How you use and maintain, or fail to use and maintain equipment (weapons, armor, shields, tools) would be an important factor. In combat, how poorly you use weapon/shield/armor against an opponent who uses his/her weapon proficiently against your weapon/shield/armor, your skill against his, would obviously speed up the process of degrading, as well as using tools poorly on or against quality stuff also would.
If you can't handle and use any given equipment properly, proficiently, it could degrade faster than otherwise. You, being inexperienced, probably wouldn't notice this, or you'd notice <i>some</i> degrading, but can't tell its actual condition, and when you least expect it, it's broken. Or horribly chipped, or stuck, unusable etc. No "Oh, it's 5/99, so I better get it repaired soon). If you neglect it, be prepared for the worst. Character skill is the key.
Micromanagement is terribly boring, though, so I'd add relevant options to the rest/sleep/travel menu. Options for whether to check & do maintenance for equipment, which costs extra resting time or slowed down travel, along other options irrelevant to the subject (whether to camp properly, hastily or at all; with or without fire, to eat, to gather & hunt, to sleep taking turns in case of a party or companions, to travel cautiously (more apt to notice ambushes, traps, tracks and other points of interest) or recklessly (the oppopsite) etc.).

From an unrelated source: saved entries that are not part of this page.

C5H6N2S5 (P-1)

C5H6N2S5 was built from C5H6N2O5 (P-1) by replacing O by S.

HSE06+D3: hybrid DFT (VASP), gave the structure
G0W0@r2SCAN: many-body GW (VASP), at the HSE06+D3 geometry

Computing times, on virtual CPUs of a shared AMD EPYC server
Method | k-points | One run
HSE06+D3 (VASP) | 2×2×2 | not given
r2SCAN+D3(BJ) (our DFT code) | 3×3×2 | 80 s on 1 CPU
r2SCAN+D3(BJ)-ATM (our DFT code) | 3×3×2 | 28 s on 1 CPU
OFR2 (VASP) | 3×3×2 | not given
HSE12s (our DFT code) | 2×2×2 | 63 s on 2 CPUs
G0W0@r2SCAN (VASP) | 2×2×2 | not given
evGW@r2SCAN (VASP) | 2×2×1 | not given
One run is the wall time to compute the 36-atom cell from scratch, at fixed geometry with those k-points, plus any analysis of its bands, orbitals and charges, which differs between methods. Semilocal runs correct the energies, forces and stresses of HSE06+D3 (VASP) and HSE12s (our DFT code) for a coarse k-mesh, and a single run's time leaves them out.

An atom moved by 1.4 Å as the cell relaxed, so its bonds may not be those that it was built with. The cell's proportions changed by 50% as it relaxed. The G0W0@r2SCAN gap is rough, as its basis and k-mesh aren't fully converged. HSE06+D3 (VASP): In tests on layered crystals, this functional mostly had a layer's own lattice within 1%, but put the layers 2 to 3% too far apart. The HSE06+D3 k-mesh is coarse, which can put its gap about 0.05 eV off.

data_C5H6N2S5
_symmetry_space_group_name_H-M 'P-1'
_symmetry_Int_Tables_number 2
_cell_length_a 7.432
_cell_length_b 7.833
_cell_length_c 10.486
_cell_angle_alpha 103.03
_cell_angle_beta 96.1
_cell_angle_gamma 113.85
loop_
_atom_site_label
_atom_site_fract_x
_atom_site_fract_y
_atom_site_fract_z
H1 0.5254 0.3313 0.2812
H2 0.1222 0.1355 0.8851
H3 0.0003 0.6143 0.622
H4 0.3231 0.1306 0.5284
H5 0.3027 0.8895 0.2433
H6 0.2515 0.9344 0.0683
C1 0.952 0.1408 0.2327
C2 0.8381 0.1508 0.4424
C3 0.2423 0.0564 0.5943
C4 0.2226 0.1562 0.712
C5 0.3047 0.372 0.7581
N1 0.1265 0.0564 0.7946
N2 0.0642 0.7642 0.6459
S1 0.0598 0.2619 0.1303
S2 0.1852 0.7169 0.4185
S3 0.701 0.5133 0.0939
S4 0.5969 0.5183 0.3597
S5 0.5877 0.011 0.8328

At 0 K, rVV10 in our DFT code finds no imaginary vibration at the zone centre.

Method | Band gap (eV) | Volume per atom (Å³)
HSE06+D3 | 1.89 | 14.73
G0W0@r2SCAN | 2.78 | n/a

In HSE06+D3 the valence edge is mainly S p; the conduction edge is mainly C p and S p. evGW@r2SCAN tends to overestimate gaps. The self-consistent evGW@r2SCAN in the program VASP gives a band gap of 3.50 eV. rVV10 in our DFT code disagrees on the band gap, giving 0.83 eV. LDA in the program Quantum ESPRESSO disagrees on the band gap, giving 0.84 eV. The machine-learned potential MACE-MPA-0+D3(BJ) has no result, as it relaxes the crystal to another structure.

Crystal record: TaAgAl (I4mm)

TaAgAl was modelled from TaPtAl (I4mm) by replacing Pt by Ag.

How was it computed?
We optimised the atoms and lattice with plane-wave r2SCAN, keeping the symmetry. For comparison we relaxed it with the hybrid HSE06.

Computing times, on virtual CPUs of a shared Intel Xeon server
Method | k-points | One run
r2SCAN | 12×12×12 | 66 s on 1 CPU
r2SCAN+D3(BJ) | 12×12×12 | 33 s on 1 CPU
HSE03 | 10×10×10 | 62 s on 4 CPUs
HSE06 | 10×10×10 | 62 s on 4 CPUs
One run is the wall time to compute the 3-atom cell from scratch, at fixed geometry with those k-points, plus any analysis of its bands, orbitals and charges, which differs between methods.

The plasma energy is the unscreened one, from the bands' slopes on the Fermi surface, which was sampled on a fine grid of its own, and not on the k-mesh. It is not the plasmon's energy, which is shifted by transitions between bands. Among metals that have been measured, Drude fits to optical data mostly come within 10% of such values for simple and noble metals. They are up to about 40% lower for transition metals and their compounds, and lower still for strongly correlated ones. The mean over directions is a root mean square. Spin-orbit coupling can matter with Ta: in tests on metals with 5d elements, it lowered the plasma energy by 5% typically and 17% at most. The resistivity is only the part that phonons cause in a perfect, ordered crystal, by the Boltzmann equation with harmonic phonons and no thermal expansion. In tests, half of 74 compounds measured 1.1 to 2 times r2SCAN's value, or 1.2 to 2.1 times PBEsol's, in part from their defects. A quarter measured more, carbides often several times as much, and a few about a third less than was computed. Spin-orbit coupling is left out, and can matter with Ta: in tests with Ta, W, Re, Ir and Pt, leaving it out put the resistivity 4 to 36% low. The mean over directions is the inverse of the mean conductivity, and is near a polycrystal's value. HSE06 tends to make a metal's bands too wide and its moments too large, so a GGA is often nearer to measurement.

Where are the atoms?
The crystal is tetragonal (I4mm). Its primitive cell in extended XYZ format, in Å:
3
Lattice="0 -2.8278 0 -2.8278 0 0 1.4139 -1.4139 -6.2278" pbc="T T T"
Al 0 -2.828 -4.198
Ta -1.414 -1.414 -6.203
Ag -1.414 -1.414 -2.2

What does the calculation predict?
Property | Method and value
Formation energy (eV/atom) | r2SCAN gives −0.049, HSE06 gives −0.058
Volume per atom (Å³) | r2SCAN gives 16.60, HSE06 gives 16.66
Resistivity from phonons at 300 K (mean over directions), in μΩ cm | r2SCAN gives 28.3
Drude plasma energy (mean over directions), in eV | r2SCAN gives 4.28

It has no band gap in r2SCAN, and the states at the Fermi level are mainly Ta d. It has none in HSE03 or HSE06 either. The force field EAM has no result, as it relaxes the crystal to another structure.

What is known of its stability?
At 0 K, r2SCAN finds no imaginary vibration in a supercell of 375 atoms.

Tetragonal PbMoSe4 from first principles

PbMoSe4 was built from SrMoO4 (I41/a) by replacing O by Se, then replacing Sr by Pb.

Structure relaxed by r2SCAN in our DFT code. Also run on that structure: G0W0@HSE06 (VASP). Relaxed separately: PBEsol (our DFT code) and the machine-learned potential PET-OMat-S.

Computing times, on virtual CPUs of a shared Intel Xeon server
Method | k-points | One run
r2SCAN (our DFT code) | 4×4×4 | 2 min on 1 CPU
r2SCAN (VASP) | 4×4×4 | not given
PBEsol (our DFT code) | 4×4×4 | 54 s on 1 CPU
mBJ (VASP) | 4×4×4 | not given
TASK (VASP) | 4×4×4 | not given
HSE06 (VASP) | 2×2×2 | not given
MN12-SX (VASP) | 2×2×2 | not given
G0W0@HSE06 (VASP) | 2×2×2 | not given
evGW@r2SCAN (VASP) | 2×2×2 | not given
PET-OMat-S | n/a | under 1 s on 1 CPU
One run is the wall time to compute the 12-atom cell from scratch, at fixed geometry with those k-points, plus any analysis of its bands, orbitals and charges, which differs between methods.

The G0W0@HSE06 gap is rough, as its basis and k-mesh aren't fully converged. Spin-orbit coupling is left out of the properties listed below, though the crystal holds Pb.

Tetragonal, I41/a (No. 88, origin choice 1), with a = 6.402 Å, c = 17.137 Å
Se 16f (0.233, 0.138, 0.1740)
Pb 4a (0, 0, 0)
Mo 4b (0, 0, 1/2)

Mo has 4 Se at 2.32 Å; Pb has 8 Se at 3.05 to 3.45 Å.

Property | Method and value
Band gap (eV) | r2SCAN gives 0.43, G0W0@HSE06 gives 0.88, PBEsol gives 0.05
Formation energy (eV/atom) | r2SCAN gives −0.346, PBEsol gives −0.200, PET-OMat-S gives −0.265
Volume per atom (Å³) | r2SCAN gives 29.26, PBEsol gives 27.48, PET-OMat-S gives 29.41
Bulk modulus (GPa) | PBEsol gives 38
Harmonic-mean electron mass (m_e) | r2SCAN gives 2.299
Harmonic-mean hole mass (m_e) | r2SCAN gives 0.62
Shear modulus (GPa) | PBEsol gives 8
Debye temperature from elasticity (K) | PBEsol gives 128

In r2SCAN the gap is indirect; the valence edge is mainly Se p. In VASP, r2SCAN gives a harmonic-mean electron mass of 2.521 m_e. evGW@r2SCAN tends to overestimate gaps. The self-consistent evGW@r2SCAN in the program VASP gives a band gap of 0.88 eV.

At 0 K, r2SCAN finds no imaginary vibration at the zone centre, though PET-OMat-S finds almost no stiffness against one strain.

Hexagonal Mn2Pb from first principles

This crystal was derived from Mn2Ge (P63/mmc) by replacing Ge by Pb.

VASP relaxed the cell in PBEsol, with PBE PAW potentials (Mn_pv, Pb_d), a 500 eV cutoff, Gaussian smearing of 0.1 eV. A copy was also relaxed with the machine-learned potential MACE-MPA-0.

Depending on the setting and the specific details, there could even be a separate skill that covers weapon maintenance, along with some other basic stuff.
For a present day / PA setting, I would add basic training skill or perk for firearms, that deals with fundamentals, maintenance and mechanics behind firearms and and maybe small blades (kind of like police/army training, I guess), so with a basic training skill or perk, you'd better equipped to maintain, fix and modify weapons.
The same could be done with a swords setting as well (for instance, I didn't always know that people with plate armor back when it was the shit among the rich or the talented with sponsors, they carried the sets buried in sand in barrels or the pieces would corrode, degrade etc. Just an example). Either as a separate/complimentary skill or a perk as part of various skills.